To accurately model the behavior of piezoelectric systems, the strong coupling between the mechanical and electrical fields is considered in the solution approach.

Electrostatic actuation

The electrostatic capabilities are dedicated to the modeling of the behavior of electrostatically actuated systems. This feature is very flexible thanks to the use of the conventional finite element method (FEM), together with the boundary element method (BEM). This last method is efficient for taking into account the contribution of infinite medium. Also, a Fast Multipole Method (FMM) algorithm can be used, in some specific cases, to solve very large electrostatic problems with BEM techniques.

Thermo-mechanical and pyro couplings

The Oofelie::MEMS product contains all the capabilities of the Oofelie::PyroPiezoElectric product, where the thermal field and its couplings with mechanical and electrical fields are taken into account in the strongly coupled analysis procedures.

For more information consult The Onera webpage (In French)

Fluid damping

For MEMS devices that are not packaged in a vacuum environment, the management of the surrounding fluid medium is mandatory. Indeed, it induces an additional damping effect that modifies the dynamic behaviour of the system. A BEM Stokes fluid incompressible formulation is implemented in Oofelie::MEMS to model this damping effect.

Super Element Models (SEM) generation

Thanks to the strong coupling approach, model reduction techniques are available to generate accurate but fast models of components that can be introduced in other electronics.
Efficient and innovative reduction methods have been developed in Oofelie, which allow the generation of parameterised multiphysics reduced models that are fully compatible with static, modal, dynamic and harmonic simulations. The use of reduced models can lead to significant improvements in terms of simulation time and memory requirements.
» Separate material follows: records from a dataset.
Si 5.35 5.166 1.476
O 7.819 2.306 1.615
O 9.52 4.374 1.591
O 0.433 5.455 1.775
O 6.876 4.777 1.926
O 6.602 11.652 1.902
Si 11.043 4.132 2.076
O 9.11 9.872 2.254
Si 7.891 8.831 2.502
Si 1.34 11.577 2.504
O 4.287 4.809 2.631
O 1.986 7.429 2.645
O 2.028 10.111 2.678
O 11.235 11.425 2.828
O 11.291 8.812 3.153
Si 10.354 10.13 3.236
O 6.732 9.568 3.35
O 8.321 7.579 3.433
Si 1.394 8.763 3.362
Si 6.518 11.17 3.436
O 2.002 0.886 3.515
O 10.979 3.805 3.657
Si 4.258 4.263 4.148
O 5.039 11.363 4.064
O 7.586 0.331 4.211
O 3.529 2.837 4.288
O 8.441 3.634 4.481
O 5.79 4.087 4.595
O 9.803 10.302 4.734
Si 2.619 1.62 4.799
Si 10.003 3.533 4.907
O 3.446 5.365 4.99
Si 8.38 7.268 5.011
O 1.566 8.788 4.971
H 7.801 0.186 5.165
Si 7.214 4.367 5.262
O 7.505 5.951 5.333
O 9.947 7.051 5.366
O 0.908 6.076 5.528
Si 4.476 11.104 5.544
O 10.333 2.107 5.579
O 1.414 2.175 5.719
O 3.851 9.631 5.677
O 3.402 0.575 5.76
O 7.821 8.475 5.957
O 10.293 4.581 6.095
Si 2.409 5.87 6.104
Si 10.912 6.064 6.196
Si 2.578 8.827 6.237
Si 10.033 10.882 6.217
O 11.5 11.597 6.233
Si 0.099 1.499 6.357
H 8.844 1.231 6.481
N 8.77 0.236 6.649
O 2.942 7.302 6.644
O 7.146 3.737 6.745
O 5.633 11.154 6.677
O 9.876 9.623 7.236
O 2.295 4.77 7.273
Si 8.42 8.914 7.405
O 1.976 9.556 7.547
H 8.357 0.059 7.555
O 4.626 3.69 7.688
O 10.906 6.466 7.763
O 0.067 1.755 7.958
Si 6.202 3.559 8.03
Si 5.908 10.426 8.091
O 7.453 9.97 8.155
Si 3.137 3.863 8.304
O 8.564 7.594 8.296
O 5.034 9.077 8.322
O 2.523 2.391 8.473
O 6.572 2.097 8.629
Si 9.76 6.686 8.882
Si 1.289 1.502 9.005
O 6.501 4.728 9.088
Si 1.866 10.057 9.085
O 1.73 11.658 9.085
O 9.064 5.312 9.34
O 5.558 11.477 9.27
O 3.03 4.635 9.731
O 1.441 6.827 9.734
Si 5.911 1.227 9.819
O 4.025 7.039 9.773
Si 4.43 8.605 9.756
O 0.591 9.369 9.813
O 3.145 9.569 9.98
Si 7.647 5.177 10.114
O 10.395 7.407 10.169
O 4.603 2.054 10.345
Si 2.796 6.128 10.301
Si 0.405 7.884 10.426
O 0.846 1.983 10.476
O 7.196 6.582 10.769
O 5.568 8.737 10.901
O 6.91 1.059 11.074
O 7.862 4.02 11.209

A cell of the film with the gas or its products, at a minimum along the reaction's path (3 H, 1 N, 72 O and 36 Si atoms), relaxed in r2SCAN+rVV10:
112
Lattice="11.4902 0.0023 0.0494 0.0017 11.7105 0.0344 0.0495 0.0341 11.5699" pbc="T T T"
O 2.55 5.777 0.19
Si 4.337 2.688 0.339
O 4.981 4.184 0.256
O 0.657 7.53 0.26
Si 5.926 7.651 0.273
Si 1.333 1.936 0.358
O 2.748 2.693 0.513
H 9.867 6.281 0.53
H 8.468 7.092 0.676
O 1.497 0.378 0.799
Si 8.168 4.444 1.144
N 9.006 6.325 1.072
O 4.97 6.697 1.144
Si 1.5 6.474 1.207
O 6.968 8.437 1.207
O 0.353 2.718 1.372
Si 6.74 1.633 1.459
O 7.649 2.913 1.529
Si 5.304 5.161 1.523
O 5.124 1.941 1.562
O 9.706 4.119 1.577
O 6.875 5.18 1.91
O 0.55 5.337 1.865
H 9.263 6.598 2.022
O 9.194 9.339 2.022
Si 11.161 3.981 2.166
Si 1.304 11.438 2.296
O 2.282 7.329 2.354
O 2.15 10.056 2.489
O 11.216 11.05 2.514
Si 7.734 8.84 2.551
O 7.123 0.701 2.715
O 4.296 4.671 2.665
O 0.08 8.459 2.802
Si 10.497 9.655 2.915
Si 1.668 8.623 3.114
O 1.745 0.867 3.308
O 6.989 9.951 3.419
O 7.866 7.551 3.52
O 10.964 3.752 3.767
Si 7.093 11.444 4.026
O 3.373 2.765 4.234
Si 4.164 4.167 4.178
O 10.015 9.689 4.446
Si 2.412 1.536 4.611
O 8.358 3.773 4.558
O 1.906 8.666 4.706
O 5.661 3.998 4.764
O 3.289 5.316 4.895
O 5.769 11.631 4.928
O 8.432 11.646 4.938
Si 9.912 3.6 4.998
O 9.813 6.861 5.034
Si 8.213 7.183 5.052
O 3.227 0.38 5.367
Si 7.091 4.328 5.426
O 7.313 5.93 5.533
Si 9.769 10.881 5.491
O 1.249 2.065 5.606
O 10.066 2.191 5.738
O 0.86 6.195 5.688
O 4.101 9.616 5.678
O 11.16 11.683 5.671
Si 4.489 11.197 5.803
Si 2.392 5.853 6.112
Si 10.788 6.162 6.128
O 7.868 8.379 6.08
Si 2.761 8.783 6.08
O 10.305 4.631 6.186
Si 11.382 1.445 6.277
O 3.053 7.266 6.596
O 7.107 3.632 6.888
O 9.564 10.211 6.939
O 2.391 4.675 7.215
Si 8.286 9.319 7.33
O 1.956 9.547 7.276
O 4.77 11.454 7.377
O 10.518 6.876 7.552
O 7.135 10.39 7.608
O 4.628 3.291 7.695
O 11.439 1.495 7.895
Si 6.174 3.382 8.185
Si 3.138 3.638 8.214
O 2.388 2.224 8.347
Si 5.72 10.563 8.329
O 5.155 9.05 8.531
O 8.652 8.445 8.629
Si 9.483 7.067 8.779
Si 1.698 9.901 8.847
Si 1.16 1.35 8.924
O 8.439 5.862 8.882
O 6.71 2.047 8.955
O 1.505 11.483 9.033
O 6.203 4.662 9.175
O 1.403 6.523 9.54
O 0.466 9.04 9.481
O 3.117 4.423 9.632
O 3.954 6.944 9.694
O 5.859 11.345 9.72
Si 4.259 8.534 9.771
O 2.934 9.437 9.781
Si 7.333 5.452 9.998
O 10.352 7.111 10.141
Si 6.113 1.147 10.182
Si 2.792 5.908 10.151
Si 0.395 7.601 10.234
O 0.817 1.935 10.401
O 4.71 1.893 10.551
O 6.777 6.804 10.726
O 8.019 4.495 11.084
O 5.063 8.804 11.14
O 6.997 1.009 11.535

A cell of the film with the gas or its products, at a minimum along the reaction's path (3 H, 1 N, 72 O and 36 Si atoms), relaxed in r2SCAN+rVV10:
112
Lattice="11.4902 0.0023 0.0494 0.0017 11.7105 0.0344 0.0495 0.0341 11.5699" pbc="T T T"
O 2.539 5.808 0.174
O 0.703 7.635 0.197
Si 1.254 2.031 0.334
O 4.944 4.138 0.253
Si 5.987 7.625 0.261
Si 4.301 2.645 0.386
H 9.335 7.645 0.461
O 2.712 2.688 0.618
O 1.325 0.476 0.801
Si 8.071 4.039 1.135
O 6.938 8.537 1.144
O 0.188 2.924 1.18
Si 1.501 6.572 1.159
O 5.088 6.647 1.184
Si 6.727 1.377 1.449
H 8.818 6.424 1.439
N 9.172 7.375 1.433
O 9.561 4.517 1.527
Si 5.325 5.097 1.515
O 5.181 1.929 1.577
O 7.862 2.522 1.567
O 0.486 5.491 1.832
O 6.917 4.933 1.862
H 10.096 7.321 1.872
Si 11.051 4.165 2.064
O 9.184 9.717 2.135
O 2.283 7.432 2.298
Si 1.313 11.568 2.326
Si 7.947 8.62 2.419
O 2.167 10.182 2.482
O 7.06 0.395 2.647
O 4.338 4.632 2.68
O 0.084 8.622 2.657
O 11.257 11.241 2.74
Si 10.52 9.824 2.99
Si 1.661 8.729 3.053
O 1.867 1.04 3.227
O 7.08 9.646 3.436
O 7.863 7.378 3.525
O 10.857 3.802 3.634
Si 7.139 11.138 3.975
Si 4.188 4.224 4.223
O 3.442 2.812 4.364
O 10.188 9.606 4.549
Si 2.478 1.562 4.62
O 8.32 3.765 4.559
O 1.843 8.693 4.655
O 5.67 4.114 4.833
Si 9.892 3.597 4.93
O 3.275 5.385 4.86
O 5.827 11.439 4.876
O 8.464 11.481 4.898
O 9.812 6.904 5.11
Si 8.199 7.175 5.072
O 3.282 0.341 5.271
Si 7.114 4.337 5.499
O 1.275 2.016 5.599
O 10.107 2.168 5.609
O 4.068 9.555 5.61
Si 9.795 10.79 5.558
O 7.389 5.916 5.699
O 0.836 6.18 5.67
Si 4.512 11.115 5.722
O 11.151 11.643 5.778
O 7.812 8.418 6.036
Si 2.703 8.793 6.03
O 10.311 4.597 6.131
Si 2.368 5.869 6.095
Si 10.777 6.136 6.147
Si 11.383 1.439 6.258
O 2.981 7.292 6.592
O 7.119 3.556 6.92
O 9.553 10.134 7.01
O 2.395 4.68 7.186
O 1.931 9.602 7.217
Si 8.245 9.26 7.344
O 4.77 11.389 7.297
O 10.541 6.762 7.619
O 4.616 3.312 7.687
O 7.144 10.358 7.708
O 11.423 1.557 7.878
Si 6.153 3.334 8.196
Si 3.116 3.63 8.188
O 2.402 2.197 8.281
Si 5.666 10.498 8.293
O 5.116 8.975 8.451
O 8.556 8.283 8.584
Si 9.472 6.976 8.809
Si 1.687 9.913 8.797
Si 1.156 1.366 8.887
O 6.606 1.97 8.967
O 8.527 5.698 8.984
O 1.48 11.493 9.021
O 6.214 4.605 9.198
O 0.448 9.038 9.397
O 1.337 6.486 9.527
O 3.037 4.375 9.631
O 3.898 6.874 9.6
Si 4.228 8.457 9.698
O 2.921 9.399 9.717
O 5.669 11.276 9.696
Si 7.36 5.343 10.044
Si 2.734 5.876 10.122
Si 5.982 1.057 10.165
O 10.315 7.169 10.179
Si 0.375 7.625 10.191
O 0.846 2.006 10.347
O 4.612 1.827 10.6
O 6.861 6.696 10.787
O 7.971 4.297 11.114
O 5.054 8.669 11.057
O 6.909 0.873 11.484

A cell of the film with the gas or its products, at a minimum along the reaction's path (3 H, 1 N, 72 O and 36 Si atoms), relaxed in r2SCAN+rVV10:
112
Lattice="11.4902 0.0023 0.0494 0.0017 11.7105 0.0344 0.0495 0.0341 11.5699" pbc="T T T"
O 10.492 3.729 0.142
O 4.866 4.425 0.238
O 2.501 5.802 0.236
Si 4.373 2.869 0.259
O 0.463 7.389 0.321
Si 1.452 1.831 0.386
O 2.806 2.716 0.425
Si 5.852 7.792 0.359
O 1.82 0.32 0.891
H 9.614 6.106 1.2
O 7.048 8.407 1.224
Si 7.89 4.562 1.289
Si 1.37 6.363 1.257
O 4.854 6.906 1.278
Si 6.831 1.757 1.357
O 5.262 2.194 1.46
O 0.519 2.511 1.484
O 7.851 2.987 1.588
Si 5.056 5.334 1.573
Si 11.027 3.836 1.694
N 9.337 5.349 1.831
O 0.527 5.142 1.883
O 6.619 5.237 2.02
O 9.302 9.427 1.958
O 2.105 7.213 2.435
Si 1.509 11.374 2.363
O 7.122 0.713 2.524
Si 7.87 8.882 2.509
O 2.221 9.912 2.513
O 11.386 11.103 2.509
O 4.082 4.724 2.675
H 9.296 5.763 2.763
Si 10.534 9.8 2.943
O 0.026 8.531 3.026
O 10.327 3.272 3.093
Si 1.639 8.555 3.208
O 7.073 9.994 3.338
O 2.032 0.644 3.499
O 8.073 7.661 3.563
Si 6.985 11.508 3.867
Si 4.059 4.237 4.21
O 3.499 2.729 4.31
O 9.864 10.027 4.386
Si 9.757 3.668 4.534
O 8.13 3.751 4.506
O 5.535 11.625 4.563
Si 2.54 1.509 4.76
O 5.559 4.349 4.801
O 1.972 8.614 4.782
O 8.176 0.189 4.877
O 10.351 5.126 4.858
O 3.062 5.286 4.899
Si 8.24 7.453 5.16
Si 7.033 4.518 5.426
O 7.487 6.073 5.539
O 9.834 7.46 5.515
Si 9.54 11.179 5.453
O 10.862 0.359 5.583
O 1.283 2.126 5.572
O 3.342 0.523 5.77
O 10.202 2.785 5.809
O 4.053 9.682 5.811
Si 4.595 11.213 5.812
O 0.849 6.378 5.883
Si 10.75 6.204 5.971
O 7.627 8.638 6.097
Si 2.351 5.88 6.204
Si 2.78 8.747 6.181
Si 11.34 1.743 6.266
O 3.166 7.227 6.646
O 7.038 3.874 6.906
O 9.315 10.521 6.898
O 5.487 11.368 7.149
O 2.318 4.666 7.267
Si 8.394 9.301 7.387
O 1.897 9.388 7.394
O 10.35 5.871 7.511
O 4.591 3.343 7.687
O 11.441 1.669 7.887
O 9.3 8.226 8.147
Si 6.132 3.48 8.175
Si 3.107 3.654 8.26
O 2.402 2.217 8.429
O 7.349 9.918 8.426
Si 5.864 10.512 8.461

Furthermore, the ability to re-use components and to generate models that represent families of components, thanks to the parameterisation features, can speed-up the time-to-market.
The reduction methods available in Oofelie can be applied to structural, thermo-mechanical, piezoelectric and thermo-piezoelectric models.
Due to the dynamic reduction approach, reduced models take into account the complete behavior of the models, including stiffness, inertial and damping effects. In addition, all the reduced model variables correspond to input-output quantities and therefore the excitation scheme must not be defined a priori when generating the reduced model.
Reduced models can also be exported to systems simulators using VHDL-AMS or Verilog-A exchange formats. It is also possible to add and connect multiple RLC circuit elements to model the connected circuitry directly inside Oofelie::Mems.


Bilayer-mirror (Thermal actuation)

This example is a thermically-actuated micro-mirror. This mirror is made of 2 layers with different thermal expansion coefficient. The thermal actuation is often used in MEMS since the small dimension of the system induces fast response to thermal excitation.

Electrostatic actuation

The electrostatic effect is very important in MEMS since it is generally the most important force inside them. For example, the pull-in voltage detection is an important characteristic in MEMS simulation to prove the stability of a MEMS design.